Less than two months later Coopey, from Ascot, was caught driving a car despite being disqualified from driving while under investigation.

He was found guilty of driving without a licence and driving without insurance after a trial this month.

The sentencing hearing at Reading Magistrates' Court was told a police officer spotted Coopey, now 18, driving a Renault Clio in Ascot on 19 October 2018.

Coopey had denied he was driving the car claiming it was a case of "mistaken identify".

The court also heard Coopey has previous convictions for driving offences, as well as robbery and handling stolen goods.

Sentencing, Judge Davinder Lachhar said he was a "very lucky young man" with a supportive family who would do anything for him "yet here he is again before the courts".

She added: "You need to learn there are consequences, I have a duty to protect members of the public who use the roads as well."

Image copyright INS
Image caption John Shackley, left, and Jason Imi, right, were run over and killed by Coopey in Sunninghill last year

In January, Coopey was sentenced over the crash in which Mr Shackley and Mr Imi died.

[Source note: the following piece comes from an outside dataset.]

First-principles data

Q: What does r²SCAN give for Sr2BiOsO6 in C2/m?
A: The maximum local magnetic moment is 1.37 μ_B, the magnetic polarization J is 0.00 T and the ferromagnetic stabilization energy relative to the lowest competing magnetic order is -38 meV per magnetic atom.

Q: What does r²SCAN give for NaCrF3 in Cc (remark: the magnetic order is undecided)?
A: The maximum local magnetic moment is 3.09 μ_B, the magnetic polarization J is 0.71 T and the ferromagnetic stabilization energy relative to the lowest competing magnetic order is 0.0 meV per magnetic atom.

He was given 100 hours of community service and a two-year driving ban after pleading guilty to driving under the influence of drugs.

At an inquest in July, Coopey said he had smoked cannabis about five hours before crashing his father's Audi in Sunninghill.

Mr Shackley, from south Yorkshire, and Mr Imi, from Surrey, both worked in sales with Computacenter and were returning to the Royal Berkshire Hotel from a group dinner when they were hit while crossing the road.